Microsoft 365 allows custom and third-party applications using OAUTH 2.0 and OpenID to connect to services such as Exchange Online if given consent to do so.
What does this mean?
When users want to use third-party apps or websites, they can log in with an existing Microsoft 365 work or school account instead of creating another account to remember. Once this happens, a permission request screen usually appears like the one shown below.
Looking at the example above, if a user clicks “Accept” the app would be able to do the following
- Read your account profile information.
- Read basic company information.
- Read, update, create and delete events in your calendars.
- Read contacts in your contact folders.
As you can see, there’s information that companies may not want to be shared with third parties, so how can you prevent this?
The easiest way is to turn off “User consent to apps” from “Microsoft 365 admin centre” > “Settings” > “Org settings” > “User consent to apps”.
But what if there are some apps that your company wants users to utilise? This is where admin consent workflows are useful.
Admin consent requests
The settings for Admin consent can be enabled from the Azure Active Directory Extension in the Azure Portal. From the left-hand navigation select “Enterprise applications” > “User settings”
There are a few settings here so let us take a closer look.
- This enables the feature to allow users to submit requests, with this disabled the other settings do not apply.
- Add users who are eligible to review and approve consent requests. At the time of testing this function, individual users only can be selected, not groups.
- Enabling this send an email notification to the users selected in setting 2. Without notifications, approvers will need to check the “Admin consent requests” list.
- Enabling reminders will send reminder notifications to the selected approvers before the expiry of the request.
- Here you can set how long a request can remain unapproved before expiry.
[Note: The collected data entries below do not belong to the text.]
Relaxed point defects in LuBr3Sb (P-3)

Each is one defect in a periodic cell, named by the atoms that it adds and removes. Nearby atoms may have rearranged, and its site needn't be the most stable one. Unless it was free, the lattice is the bulk crystal's, which may come from another functional.

Sn in place of one Sb atom (Br54Lu18Sb17Sn, charge -1), relaxed in r2SCAN+rVV10:
90
Lattice="10.4254 6.0191 0 0 12.0382 0 0 0 24.1794" pbc="T T T"
Lu 3.473 2.006 0.007
Lu 6.95 8.026 0.006
Lu 10.423 14.045 0.006
Br 2.249 3.905 1.567
Br 5.92 6.013 1.565
Br 2.256 8.14 1.566
Br 9.207 8.139 1.567
Br 5.724 9.925 1.568
Br 2.444 12.032 1.568
Br 9.393 12.032 1.566
Br 5.731 14.158 1.566
Br 9.2 15.945 1.567
Br 1.223 1.881 4.746
Br 4.496 4.012 4.742
Br 1.228 6.134 4.736
Br 8.179 6.138 4.746
Br 4.703 7.899 4.737
Br 1.014 10.038 4.734
Br 7.966 10.032 4.741
Br 4.702 12.156 4.739
Br 8.17 13.921 4.741
Lu 3.472 6.017 6.334
Lu 0.001 8.024 6.322
Lu 6.946 8.025 6.33
Lu -0.001 12.033 6.34
Lu 6.946 12.035 6.336
Lu 3.476 14.041 6.329
Br 2.416 4.007 7.858
Br 5.735 6.113 7.873
Br 2.267 7.946 7.851
Br 9.21 7.93 7.874
Br 5.891 10.026 7.874
Br 2.264 12.128 7.874
Br 9.215 12.125 7.855
Br 5.735 13.95 7.879
Br 9.373 16.043 7.874
Sn 1.161 6.009 11.165
Sb 8.097 5.989 11.244
Sb 8.108 10.067 11.249
Sb 1.175 2.017 11.261
Sb 4.592 4.022 11.266
Sb 4.588 8.042 11.286
Sb 1.204 9.999 11.286
Sb 4.636 12.032 11.293
Sb 8.135 14.011 11.261
Sb 2.298 4.011 12.933
Sb 5.78 6.021 12.896
Sb 9.247 8.024 12.864
Sb 5.816 10.01 12.919
Sb 2.3 12.046 12.921
Sb 9.287 12.027 12.926
Sb 5.804 14.068 12.896
Sb 9.283 16.028 12.894
Sb 2.292 7.982 12.955
Br 1.048 2.01 16.301
Br 4.688 4.105 16.304
Br 1.211 5.926 16.311
Br 8.161 5.927 16.298
Br 4.536 8.026 16.31
Br 1.212 10.126 16.306
Br 8.164 10.116 16.31
Br 4.686 11.945 16.298
Br 8.002 14.051 16.305
Lu -0.001 0.004 17.838
Lu 0.001 4.012 17.849
Lu 6.949 4.015 17.846
Lu 3.477 6.019 17.842
Lu 3.477 10.032 17.843
Lu 6.952 12.038 17.834
Br 2.25 4.135 19.438
Br 5.721 5.901 19.44
Br 2.457 8.025 19.435
Br 9.408 8.022 19.439
Br 5.723 10.159 19.435
Br 2.246 11.921 19.429
Br 9.194 11.92 19.433
Br 5.933 14.041 19.432
Br 9.2 16.176 19.433
Br 1.225 2.113 22.612
Br 4.693 3.899 22.614
Br 1.03 6.025 22.612
Br 7.981 6.025 22.613
Br 4.701 8.132 22.613
Br 1.218 9.918 22.613
Br 8.169 9.919 22.612
Br 4.507 12.044 22.613
Br 8.176 14.151 22.61
Lu 0 4.013 24.173
Lu 3.476 10.032 24.173
Lu 6.952 16.05 24.173

Sn in place of one Sb atom (Br54Lu18Sb17Sn, charge +1), relaxed in r2SCAN+rVV10:
90
Lattice="10.4254 6.0191 0 0 12.0382 0 0 0 24.1794" pbc="T T T"
Lu 3.474 2.006 0
Lu 6.951 8.026 0.002
Lu 10.424 14.045 0.001
Br 2.251 3.904 1.57
Br 5.921 6.015 1.569
Br 2.255 8.14 1.569
Br 9.206 8.138 1.572
Br 5.726 9.925 1.57
Br 2.444 12.035 1.569
Br 9.393 12.034 1.569
Br 5.729 14.155 1.568
Br 9.202 15.944 1.57
Br 1.033 10.041 4.749
Br 1.208 1.896 4.76
Br 4.517 4.009 4.753
Br 1.216 6.11 4.752
Br 8.162 6.105 4.78
Br 4.702 7.917 4.753
Br 7.991 10.024 4.765
Br 4.685 12.115 4.768
Br 8.16 13.933 4.75
Lu 3.475 6.018 6.296
Lu 0 8.025 6.284
Lu 6.949 8.02 6.313
Lu -0.001 12.032 6.318
Lu 6.949 12.032 6.305
Lu 3.473 14.038 6.292
Br 2.445 4.008 7.883
Br 5.713 6.139 7.913
Br 2.263 7.938 7.858
Br 9.207 7.917 7.9
Br 5.931 10.028 7.919
Br 9.211 12.147 7.881
Br 2.251 12.153 7.911
Br 5.738 13.954 7.871
Br 9.411 16.039 7.911
Sn 1.145 5.904 11.039
Sb 4.614 12.018 11.083
Sb 1.12 2.055 11.234
Sb 4.635 3.981 11.249
Sb 8.092 6.041 11.203
Sb 8.201 10.038 11.212
Sb 8.085 14.018 11.218
Sb 1.161 9.857 11.32
Sb 4.451 7.906 11.356
Sb 5.812 10.134 12.839
Sb 2.39 12.089 12.86
Sb 9.327 12.151 12.949
Sb 5.776 13.997 12.901
Sb 9.215 16.089 12.919
Sb 2.371 4.067 12.962
Sb 5.845 5.994 12.963
Sb 9.268 8.058 12.95
Sb 2.249 8.008 13.171
Br 1.232 10.165 16.245
Br 1.035 2.016 16.262
Br 4.696 4.124 16.269
Br 1.216 5.919 16.29
Br 8.17 5.923 16.264
Br 4.521 8.027 16.263
Br 8.182 10.149 16.255
Br 4.699 11.929 16.256
Br 7.977 14.057 16.255
Lu 0 0.007 17.848
Lu 6.951 12.042 17.843
Lu 6.953 4.018 17.857
Lu 3.48 6.02 17.862
Lu 3.48 10.038 17.852
Lu 10.423 10.03 17.866
Br 2.262 4.117 19.407
Br 5.739 5.926 19.404
Br 2.436 8.033 19.397
Br 9.383 8.021 19.404
Br 5.739 10.137 19.394
Br 2.259 11.942 19.392
Br 9.202 11.941 19.4
Br 5.913 14.045 19.396
Br 9.22 16.151 19.391
Br 1.223 2.114 22.603
Br 4.695 3.9 22.605
Br 1.031 6.023 22.605
Br 7.982 6.023 22.606
Br 4.7 8.133 22.605
Br 1.22 9.918 22.604
Br 8.171 9.919 22.604
Br 4.506 12.042 22.602
Br 8.175 14.153 22.602
Lu 0.001 4.012 24.173
Lu 3.476 10.033 24.172
Lu 6.952 16.049 24.172

Sn in place of one Sb atom (Br54Lu18Sb17Sn, atomic moments summing to 0.5 μB), relaxed in r2SCAN+rVV10:
90
Lattice="10.4254 6.0191 0 0 12.0382 0 0 0 24.1794" pbc="T T T"
Lu 3.473 2.005 0.005
Lu 6.949 8.026 0.004
Lu 10.423 14.045 0.003
Br 2.249 3.905 1.569
Br 5.919 6.013 1.566
Br 2.255 8.139 1.566
Br 9.205 8.138 1.569
Br 5.724 9.925 1.569
Br 2.443 12.032 1.569
Br 9.392 12.033 1.567
Br 5.73 14.157 1.567
Br 9.2 15.944 1.568
Br 1.218 1.888 4.749
Br 4.507 4.009 4.748
Br 1.222 6.125 4.739
Br 4.7 7.907 4.742
Br 1.022 10.038 4.74
Br 7.975 10.031 4.749
Br 4.695 12.14 4.746
Br 8.163 13.93 4.748
Br 8.171 6.124 4.753
Lu 3.471 6.017 6.312
Lu 0 8.024 6.302
Lu 6.947 8.022 6.314
Lu 6.944 12.035 6.319
Lu 3.474 14.038 6.31
Lu 10.423 18.053 6.322
Br 2.423 4.006 7.863
Br 5.726 6.121 7.884
Br 2.265 7.94 7.855
Br 9.206 7.924 7.884
Br 5.903 10.025 7.886
Br 2.257 12.134 7.885
Br 9.212 12.131 7.861
Br 5.73 13.942 7.885
Br 9.386 16.042 7.884
Sn 1.142 5.957 11.13
Sb 1.16 2.036 11.243
Sb 8.106 6.008 11.229
Sb 8.141 10.052 11.236
Sb 4.626 12.019 11.235
Sb 8.113 14.015 11.25
Sb 4.612 4.011 11.254
Sb 4.554 7.99 11.292
Sb 1.175 9.951 11.286
Sb 5.81 6.016 12.919
Sb 9.267 8.038 12.899
Sb 5.815 10.048 12.909
Sb 2.322 12.066 12.909
Sb 5.788 14.05 12.903
Sb 9.257 16.052 12.913
Sb 2.342 4.028 12.955
Sb 2.297 8.018 13.034
Sb 9.28 12.076 12.953
Br 1.04 2.011 16.294
Br 4.694 4.114 16.297
Br 1.215 5.921 16.307
Br 8.166 5.923 16.292
Br 4.532 8.027 16.304
Br 1.219 10.136 16.294
Br 8.168 10.123 16.301
Br 4.692 11.937 16.288
Br 7.994 14.052 16.296
Lu 0 0.003 17.856
Lu 0 4.011 17.867
Lu 6.951 4.016 17.863
Lu 3.479 6.018 17.862
Lu 3.478 10.034 17.861
Lu 6.951 12.039 17.851
Br 2.256 4.125 19.432
Br 5.728 5.91 19.434
Br 2.447 8.026 19.427
Br 9.397 8.022 19.433
Br 5.728 10.151 19.429
Br 2.252 11.931 19.424
Br 9.199 11.93 19.427
Br 5.922 14.042 19.424
Br 9.207 16.165 19.427
Br 1.224 2.112 22.609
Br 4.693 3.899 22.61
Br 1.03 6.024 22.609
Br 7.981 6.024 22.611
Br 4.7 8.132 22.609
Br 1.218 9.918 22.609
Br 8.169 9.919 22.609
Br 4.507 12.043 22.609
Br 8.175 14.15 22.606
Lu 0 4.012 24.173
Lu 3.476 10.032 24.172
Lu 6.951 16.049 24.172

Once expired, users will need to submit additional requests. This can be set between 1 and 60 days.
Once enabled, the experience for the end user is slightly different. Instead of the ability to approve the request permissions, the user now sees an “Approval required” prompt where justification can be added before sending for approval.
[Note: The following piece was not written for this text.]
Relaxed crystal structures

Cu3MgGe4O12 (Pmma), relaxed in r2SCAN+U:
{"group": "Pmma", "cell": {"a": 8.45, "b": 11.813, "c": 4.779}, "sites": [["Mg", "2c", 0, 0, 0.5], ["Cu", "2d", 0, 0.5, 0.5], ["Cu", "4h", 0, 0.2494, 0.5], ["Ge", "4k", 0.25, 0.1267, 0.0634], ["Ge", "4k", 0.25, 0.3751, 0.0699], ["O", "2e", 0.25, 0, 0.8488], ["O", "2f", 0.25, 0.5, 0.8618], ["O", "4k", 0.25, 0.2515, 0.8549], ["O", "8l", 0.0839, 0.1255, 0.2759], ["O", "8l", 0.0817, 0.3748, 0.2808]]}

Cu3MgSi4O12 (P21), relaxed in r2SCAN+U:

Once “Request approval” is selected, confirmation is given, and the user is notified of the next steps.
The designated admin receives an email with details of the user, requested app, permissions required, requested date and expiry date. A direct link to the request in the Azure portal is included.
Clicking the link provides the reviewer with 3 options within the Azure Portal;
Review permissions and consent – This option takes the reviewer to the consent screen for the application allowing a decision to be made based on the permissions required. This can then be used to grant consent and allow the app to have access. By granting permission, the application is added to the company’s directory and is available to all users without the need for further consent. The requestor is then notified via mail and can continue to access the application using their work or school account.
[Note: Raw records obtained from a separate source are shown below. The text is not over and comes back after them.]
Relaxed structures: InGaP2

One point defect at a time was put into InGaP2: In vacancy; P-on-In antisite; In-on-P antisite (next to 3 Ga and 1 In). The perfect cell has 36 atoms. Its lattice was held, and the atoms relaxed.

InGaP2 (P3m1), relaxed in r2SCAN+D4:
{"group": "P3m1", "cell": {"a": 3.986, "c": 6.602}, "sites": [["Ga", "1c", "2/3", "1/3", 0.4882], ["In", "1b", "1/3", "2/3", 0.9905], ["P", "1b", "1/3", "2/3", 0.3765], ["P", "1c", "2/3", "1/3", 0.8448]]}

A neutral In vacancy in InGaP2 (P3m1), 36-atom cell, spin-polarized, relaxed in r2SCAN:
{"group": "R3m", "cell": {"a": 12.006, "c": 19.871}, "sites": [["Ga", "9b", 0.1072, 0.2144, 0.9488], ["Ga", "9b", 0.1095, 0.5548, 0.282], ["Ga", "9b", 0.1098, 0.2197, 0.28], ["In", "3a", 0, 0, 0.4502], ["In", "3a", 0, 0, 0.7789], ["In", "18c", 0.0018, 0.325, 0.1148], ["P", "3a", 0, 0, 0.322], ["P", "3a", 0, 0, 0.6509], ["P", "3a", 0, 0, 0.992], ["P", "9b", 0.095, 0.1899, 0.1615], ["P", "9b", 0.1084, 0.5542, 0.1625], ["P", "9b", 0.1111, 0.2221, 0.8289], ["P", "18c", 0.0003, 0.335, 0.6519]]}

A neutral In vacancy in InGaP2 (P3m1), 36-atom cell, spin-polarized, relaxed in r2SCAN+D4:
{"group": "R3m", "cell": {"a": 11.959, "c": 19.806}, "sites": [["Ga", "9b", 0.1071, 0.2142, 0.6156], ["Ga", "9b", 0.1094, 0.5547, 0.9488], ["Ga", "9b", 0.1096, 0.2192, 0.9465], ["In", "3a", 0, 0, 0.117], ["In", "3a", 0, 0, 0.4454], ["In", "18c", 0.0021, 0.3247, 0.7815], ["P", "3a", 0, 0, 0.3175], ["P", "3a", 0, 0, 0.6595], ["P", "3a", 0, 0, 0.9889], ["P", "9b", 0.0933, 0.1867, 0.8278], ["P", "9b", 0.1081, 0.554, 0.8292], ["P", "9b", 0.1111, 0.2222, 0.4957], ["P", "18c", 0.0001, 0.335, 0.3185]]}

A neutral P-on-In antisite in InGaP2 (P3m1), 36-atom cell, relaxed in r2SCAN:
{"group": "R3m", "cell": {"a": 12.006, "c": 19.871}, "sites": [["Ga", "9b", 0.1078, 0.2156, 0.9442], ["Ga", "9b", 0.1098, 0.5549, 0.2815], ["Ga", "9b", 0.1104, 0.2208, 0.2866], ["In", "3a", 0, 0, 0.4524], ["In", "3a", 0, 0, 0.7789], ["In", "18c", 0.0004, 0.3264, 0.113], ["P", "3a", 0, 0, 0.1277], ["P", "3a", 0, 0, 0.3241], ["P", "3a", 0, 0, 0.6502], ["P", "3a", 0, 0, 0.979], ["P", "9b", 0.1001, 0.2002, 0.1676], ["P", "9b", 0.1071, 0.5535, 0.1621], ["P", "9b", 0.1098, 0.5549, 0.4924], ["P", "18c", 0.0017, 0.3313, 0.9844]]}

A neutral P-on-In antisite in InGaP2 (P3m1), 36-atom cell, relaxed in PBEsol:
{"group": "R3m", "cell": {"a": 11.961, "c": 19.783}, "sites": [["Ga", "9b", 0.1082, 0.2164, 0.6116], ["Ga", "9b", 0.1098, 0.5549, 0.9484], ["Ga", "9b", 0.1104, 0.2209, 0.9529], ["In", "3a", 0, 0, 0.1186], ["In", "3a", 0, 0, 0.4454], ["In", "18c", 0.0005, 0.3268, 0.7797], ["P", "3a", 0, 0, 0.3169], ["P", "3a", 0, 0, 0.6481], ["P", "3a", 0, 0, 0.792], ["P", "3a", 0, 0, 0.9902], ["P", "9b", 0.1005, 0.201, 0.8335], ["P", "9b", 0.1072, 0.5536, 0.8286], ["P", "9b", 0.1102, 0.5551, 0.1595], ["P", "18c", 0.0016, 0.3315, 0.6511]]}

A neutral P-on-In antisite in InGaP2 (P3m1), 36-atom cell, relaxed in r2SCAN+D4:
{"group": "R3m", "cell": {"a": 11.959, "c": 19.806}, "sites": [["Ga", "9b", 0.1079, 0.2157, 0.6109], ["Ga", "9b", 0.1097, 0.5549, 0.9483], ["Ga", "9b", 0.1104, 0.2208, 0.9533], ["In", "3a", 0, 0, 0.119], ["In", "3a", 0, 0, 0.4455], ["In", "18c", 0.0006, 0.3264, 0.7795], ["P", "3a", 0, 0, 0.3168], ["P", "3a", 0, 0, 0.6458], ["P", "3a", 0, 0, 0.7943], ["P", "3a", 0, 0, 0.9908], ["P", "9b", 0.1001, 0.2002, 0.8343], ["P", "9b", 0.107, 0.5535, 0.8288], ["P", "9b", 0.1097, 0.5549, 0.1591], ["P", "18c", 0.0017, 0.3313, 0.6511]]}

A neutral In-on-P antisite (next to 3 Ga and 1 In) in InGaP2 (P3m1), 36-atom cell, relaxed in r2SCAN:
{"group": "R3m", "cell": {"a": 12.006, "c": 19.871}, "sites": [["Ga", "9b", 0.0941, 0.5471, 0.9433], ["Ga", "9b", 0.1098, 0.5549, 0.2841], ["Ga", "9b", 0.1111, 0.5556, 0.6148], ["In", "3a", 0, 0, 0.1152], ["In", "3a", 0, 0, 0.319], ["In", "3a", 0, 0, 0.4536], ["In", "3a", 0, 0, 0.7824], ["In", "18c", 0.0006, 0.3374, 0.1138], ["P", "3a", 0, 0, 0.6537], ["P", "3a", 0, 0, 0.986], ["P", "9b", 0.1068, 0.5534, 0.826], ["P", "9b", 0.11, 0.555, 0.4961], ["P", "9b", 0.1101, 0.5551, 0.1669], ["P", "18c", 0.0005, 0.3349, 0.319]]}

A neutral In-on-P antisite (next to 3 Ga and 1 In) in InGaP2 (P3m1), 36-atom cell, relaxed in r2SCAN+D4:
{"group": "R3m", "cell": {"a": 11.959, "c": 19.806}, "sites": [["Ga", "9b", 0.0942, 0.5471, 0.6099], ["Ga", "9b", 0.1098, 0.5549, 0.951], ["Ga", "9b", 0.1111, 0.5555, 0.2815], ["In", "3a", 0, 0, 0.1202], ["In", "3a", 0, 0, 0.449], ["In", "3a", 0, 0, 0.7816], ["In", "3a", 0, 0, 0.9855], ["In", "18c", 0.0006, 0.3375, 0.7803], ["P", "3a", 0, 0, 0.3205], ["P", "3a", 0, 0, 0.6526], ["P", "9b", 0.1069, 0.5534, 0.4927], ["P", "9b", 0.1099, 0.5549, 0.1628], ["P", "9b", 0.1102, 0.5551, 0.8337], ["P", "18c", 0.0004, 0.3348, 0.9857]]}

Block – This option will block the request and will send the justification to the requestors. Additionally, this also block all future requests from other requestors.
Deny – Denies consent for all requestors but justification must be provided, future requests are allowed.
It is worth noting that from testing, if the request is from an account with the Global Administrator role assigned, the request is automatically allowed and does not follow the above workflow.
Disclaimer: Details are correct at time of publishing.